This section gives a quick introduction to the architecture of Aether.

The basic overview

This is what you'd tell about Aether to your mom.

The first, first thing is that Aether is an app, not a website.

Why? Think of a website. When you type in www.example.com on your browser, your browser finds the computer example.com lives on, and connects to that. If you’re talking to someone over, let’s say, slack.com, what happens is that you send your message to there, and then Slack sends it to the person you are talking to.

So you have a server between you and the person you’re talking to. This is how the web works.
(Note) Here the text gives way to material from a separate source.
DFT results

Hg4Se3S5O28 (space group P1) by HSE06+D3 → atomic volume 15 Å^3/atom
(101) Ni3Sb2Se2 surface (space group C2/m), no spin by r2SCAN → work function Φ 4.7 eV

Calculated properties

According to MACE-MPA-0 (machine-learned potential), gallium phosphide ((001) biaxial strain, ε = +1.5%) has a total energy per atom referenced to zero strain of 3.492 meV atom⁻¹ and a direction-averaged in-plane stress σip (positive for tension) of 1.775 GPa. At the AM05 level, AgCuIn₃ [No. 156] (remark: doubtful: it includes the strain energy of another functional's geometry) shows an E_form of 0.04 eV/atom.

Aether doesn’t do that. If you’re posting on Aether, you’re publishing content directly on your device, and other devices connect to your device to get that content, and then they share that content forward. So there’s no central server involved. Everyone keeps a copy of the data, and when new posts are added, everyone gets the new post and passes it on.
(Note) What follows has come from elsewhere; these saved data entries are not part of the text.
Formula	Symmetry	Functional	Remark	E_f [eV/atom]	expt.
tetragonal In₃AlSb₄	P4/mmm, #123	MS-B86bl	-	0.0	-
tetragonal Sr₂PtH₄	I4/mmm, #139	RPA@r2SCAN	-	-0.7	-
La6IrO12	R-3	PBEsol	-	-3.0	-
monoclinic C₆F₄S₄	P2₁/c, #14	rVV10	-	-0.3	-
tetragonal CaSeO₄	I4₁/a, #88	SevenNet-l3i5 (machine-learned potential)	-	-1.6	CaSeO4 (phase not stated): formation enthalpy = -1112.1 kJ/mol, or -1.9211 eV/atom (powder, 298 K, solution calorimetry)
triclinic Ga₆PAs₂Sb₃	P1, #1	LDA	doubtful: it includes the strain energy of another functional's geometry	-0.2	-
orthorhombic Ti₅Mg₃	Cmmm, #65	LDA	doubtful: it includes the strain energy of another functional's geometry	0.2	-
monoclinic Si₇C	Pm, #6	PBEsol	-	0.2	-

Why does that matter, though? Being peer to peer is cool, but what actual problem does it solve?

Think of email. It works, regardless of whether your provider is, right? You have a Gmail, but you can send an email to a Yahoo email address.

This is only possible when there is no central entity controlling, owning email. Think of it, what would happen if email had a central, The Email Company company running it?
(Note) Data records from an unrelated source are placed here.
Task: estimate the PBEsol result for hexagonal CdGa [#187].
Answer: DOS within ~0.2 eV of E_F 0.422 states/eV per atom, direction-averaged Drude plasma frequency 10.51 eV, ω_p (basal plane) 10.78 eV, c-axis unscreened plasma energy 9.964 eV, (ρλ)_avg over directions 6.865 10⁻¹⁶ Ω m² and basal-plane ρλ 6.404 10⁻¹⁶ Ω m²

Task: estimate the HSE06 result for CoPd3 [P4/mmm].
Answer: DOS within ~0.2 eV of E_F 0.343 states/eV per atom, DOS spin polarization near E_F -25.42 % and maximum local spin moment 2.513 μ_B
As measured, CoPd3 (alloy, Fm-3m) has an ordered moment of 2 μB (for Co, neutron diffuse scattering).

Task: estimate the HSE06 result for hexagonal Ti4ZnAlN2 [#187].
Answer: DOS within ~0.2 eV of E_F 0.288 states/eV per atom

Task: estimate the optB88-vdW result for rhombohedral YPd2Al [#166].
Answer: DOS within ~0.2 eV of E_F 0.529 states/eV per atom and ⟨v_F⟩ 6.037 10⁵ m/s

Calculated properties

Calculations on BeCd2S4Zn in I-4 with G₀W₀@r²SCAN (with r²SCAN's spin-orbit coupling added) yield a calculated least direct gap by G0W0 with spin-orbit coupling of 3.47 eV and a calculated excess of the least direct gap over the band gap by G0W0 with spin-orbit coupling of 0.00 eV.
With G₀W₀@r²SCAN (with r²SCAN's spin-orbit coupling added), we obtain for Mg3Se2Te in Cc a calculated least direct gap by G0W0 with spin-orbit coupling of 3.99 eV and a calculated excess of the least direct gap over the band gap by G0W0 with spin-orbit coupling of 0.00 eV.
With G₀W₀@r²SCAN (with r²SCAN's spin-orbit coupling added), we obtain for O9P2Sb2Tl2 in Cm a calculated least direct gap by G0W0 with spin-orbit coupling of 5.12 eV and a calculated excess of the least direct gap over the band gap by G0W0 with spin-orbit coupling of 0.03 eV.
Calculations on Cl3Lu in R-3c with G₀W₀@r²SCAN (with r²SCAN's spin-orbit coupling added) yield a calculated least direct gap by G0W0 with spin-orbit coupling of 7.98 eV and a calculated excess of the least direct gap over the band gap by G0W0 with spin-orbit coupling of 0.24 eV.
Calculations on Bi2GeS4 in R-3m with G₀W₀@r²SCAN (with r²SCAN's spin-orbit coupling added) yield a calculated least direct gap by G0W0 with spin-orbit coupling of 0.63 eV and a calculated excess of the least direct gap over the band gap by G0W0 with spin-orbit coupling of 0.02 eV.
With G₀W₀@r²SCAN (with r²SCAN's spin-orbit coupling added), we obtain for Ca2FGa2GeInO12Si2 in P21/m a calculated least direct gap by G0W0 with spin-orbit coupling of 5.32 eV and a calculated excess of the least direct gap over the band gap by G0W0 with spin-orbit coupling of 0.05 eV.
With G₀W₀@r²SCAN (with r²SCAN's spin-orbit coupling added), we obtain for In7As5S3 in Cm a calculated least direct gap by G0W0 with spin-orbit coupling of 0.53 eV and a calculated excess of the least direct gap over the band gap by G0W0 with spin-orbit coupling of 0.00 eV.
With G₀W₀@r²SCAN (with r²SCAN's spin-orbit coupling added), we obtain for Ag3Te3Y in P-31m a calculated least direct gap by G0W0 with spin-orbit coupling of 1.63 eV and a calculated excess of the least direct gap over the band gap by G0W0 with spin-orbit coupling of 0.00 eV.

That company would have an incentive to not cooperate with other providers at all. They would be providing the Email service everybody uses, and they would think other third parties like Gmail and Yahoo were effectively free riding on the service they provide.

This is a little weird, isn’t it? The majority of the value Email provides is generated by its users, yet, The Email Company, just because it is a central server, can control which user talks to which user, and which user is not allowed to.

This is not so far fetched as you think. In fact, this is how the story of Twitter went down. So it’s not even really a hypothetical case after all.

So why aren’t there more open stuff like email?

Everyone who has to make money from software realised in the ‘90s that centralised services are a lot more monetisable than open services like email, and they were a lot easier to build.

That’s why there was no successor to email, half a century after its invention. It’s not for lack of trying.

  • If you make it open: It makes no business sense to make something as open as email, because it’s impossible to make money off of it directly if it is so. (Or rather, it’s much harder to make money off of that than the alternatives)
  • If closed: then no other company implements it (since they can be cut off at any time), it doesn’t get adopted, and people continue to use email.

How is this relevant to Aether?

Aether wants to be the email for mass communication. That’s why it has no servers: it gives no one the control that a central server affords. Control corrupts intentions, because control is monetisable.

Financially speaking, this is stupid. But considering that all the popular, centralised communication services are hell-bent on squeezing the last drops of dignity off this world of ours, somebody needs to do this.

Make no mistake, though, ideally speaking, Aether should be making enough money to pay a small team to keep it going. The best way to make anything last is to have that thing be making money, so this ensures that Aether will be there for the long term.

So, this is not about money being evil, it’s about setting the right incentives for everyone, so that the way to generate the most value for everybody is for us (people, communities, servers, networks) to collaborate. Aether having no central servers is the way that we set these incentives right.

The expert overview

The sections hereafter are intended for more technical / software people interested in the nitty-gritty.

Aether is a peer-to-peer flood network that propagates an entire copy of a text corpus, to all its participating nodes. From this corpus, on the nodes themselves, a content graph is incrementally compiled. This compilation happens under the end user’s control and it can be influenced by them.

The text corpus is a graph with six types of graph nodes, which define relations between users, content, and signals. This graph is pruned by a garbage collector in intervals, the collection algorithm is a mark-and-sweep based on time-to-last-interaction.

The nodes communicate with each other certain modifications (deltas) to the graph they each other have. Each node has the same (or near-same) source data (the text corpus), and syncing that corpus across machines is how changes in this content graph is propagated.


Example

Alice posts a Hello there! thread to the community called Sandbox.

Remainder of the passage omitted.